The sacrificial nature of true Christian giving.
There's a scene in Mark 12:41-44 where Jesus is sitting in a church observing different people putting money into the offering box. He watched as many rich people dropped impressive amounts of money in the box and a poor woman who gave a mere penny. Jesus then calls his disciples over to highlight something profound. He tells them that the woman who gave a penny gave not as much as, not less than, but more than the others. His point? It was that God doesn't measure your giving based on the actual amount, he measures it based on the percentage it is of what you actually have. In other words, if you give a dollar and it's half of all you have, you're giving more than the person who gives one hundred dollars which is only a tenth of all they have.
Now flip back to the book of Malichi. In chapter one, starting in verse six and going through the end of the chapter, God is calling out his people not because they weren't giving, but because of the way they were giving. Essentially, they were making sacrifices on the alter (giving) but they were offering their lame and sick animals and God was not accepting them. Why wasn't he accepting their offering? Because lame and sick animals are worthless. The people were basically giving up their trash and trying to call it a sacrifice. The point is this: A sacrifice is not a sacrifice if it doesn't truly cost you something.

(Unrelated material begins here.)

When tausonite (STO) (under +4.5% shear between [001] and [110]) is calculated with DFT (r2SCAN) (remark: doubtful: two programs disagree under PBEsol), the hole conductivity effective mass (directional harmonic mean) is 1.174 m_0. We ran PBEsol+D3(BJ)-ATM on ordered Ga₁.₅Al₁.₅P₂N (#156) (ε_biax = -3.6% in the (112̄0) plane) and found that its E(ε) − E(0) is 31.05 meV per atom and its mean in-plane normal stress in the tension-positive convention is -8.589 GPa. We ran hybrid DFT (HSE06) on ordered CsAl₀.₅Ga₀.₅S₂ (#5) and found that its theoretical Eg is 4.27 eV. When ZnAs2F12 (P-1) (at 6 GPa) is calculated with HSE06+D3(BJ), the theoretical smallest direct gap is 7.190 eV. When Y2CuAgSe4 (C2/m) (C2/m order with 0% unlike pairs) is calculated with MACE-MPA-0 (machine-learned potential), the E_f is -1.21 eV/atom. When Fe7 W6 (#166) is calculated with PET-OMat-S (machine-learned potential), the E_f is -0.03 eV/atom. We ran DFT (r2SCAN) on Br5 P1 Sr4 (#12) and found that its electron effective mass is 0.53 m_0. We ran DFT (PBEsol) on Cd8 O2 S3 Se1 Te2 (#25) and found that its theoretical Eg is 0.00 eV. When Cd1 F6 Mn1 Pb1 (#149) is calculated with rSCAN, the net spin moment is 0.56 μB per atom. We ran DFT (r2SCAN) on gamma′-tetracobalt nitride and found that its theoretical Eg is 0.00 eV. When Mo3 Ti1 (#166) (ε_biax = +3% in the (112̄0) plane) is calculated with EAM (force field), the volume per atom is 16.6 Å³ per atom. When C₁₂H₁₂Br₁₂ (#2) is calculated with optPBE-vdW (remark: doubtful: it includes the strain energy of another functional's geometry), the E_f is -0.10 eV/atom.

We see this point even more explicitly in the second book of Samuel. The scene in chapter twenty-four is that King David has sinned and judgement is surely coming upon his people because of it. And just like God does, he provides a way for mercy to triumph over judgment. David is commanded by the Lord to, "Go up, raise an altar to the Lord on the threshing floor of Araunah the Jebusite." When David goes up, Araunah is quick to greet him with honor and inquire as to why he had come. David gives him the simple truth: "To buy the threshing floor from you, in order to build an altar to the Lord, that the plague may be averted from the people." Araunah basically responds by offering David whatever he needs, anything at all, completely free of charge. Seems like a sweet deal, right? Here's how David responds: "No, but I will buy it from you for a price. I will not offer burnt offerings to the Lord my God that cost me nothing."
These three examples from the Scripture all point to the same reality: True generosity is defined by a loss to the giver; a giving up of something valuable that you possess. And although this may sound like a bummer to some, it's actually good news because the nature of sacrificial giving isn't just to lose something but to exchange something for the sake of something more valuable. The greater the sacrifice, the more it honors God. The greater the sacrifice, the more it expresses your love for people. The greater the sacrifice, the more joyful it is for you. It was for these things that our Lord and Savior made the greatest sacrifice ever made (Romans 3:25-26, Romans 15:8-9, Romans 5:8, Hebrews 12:2). May we be emboldened to truly give as He did (John 14:12).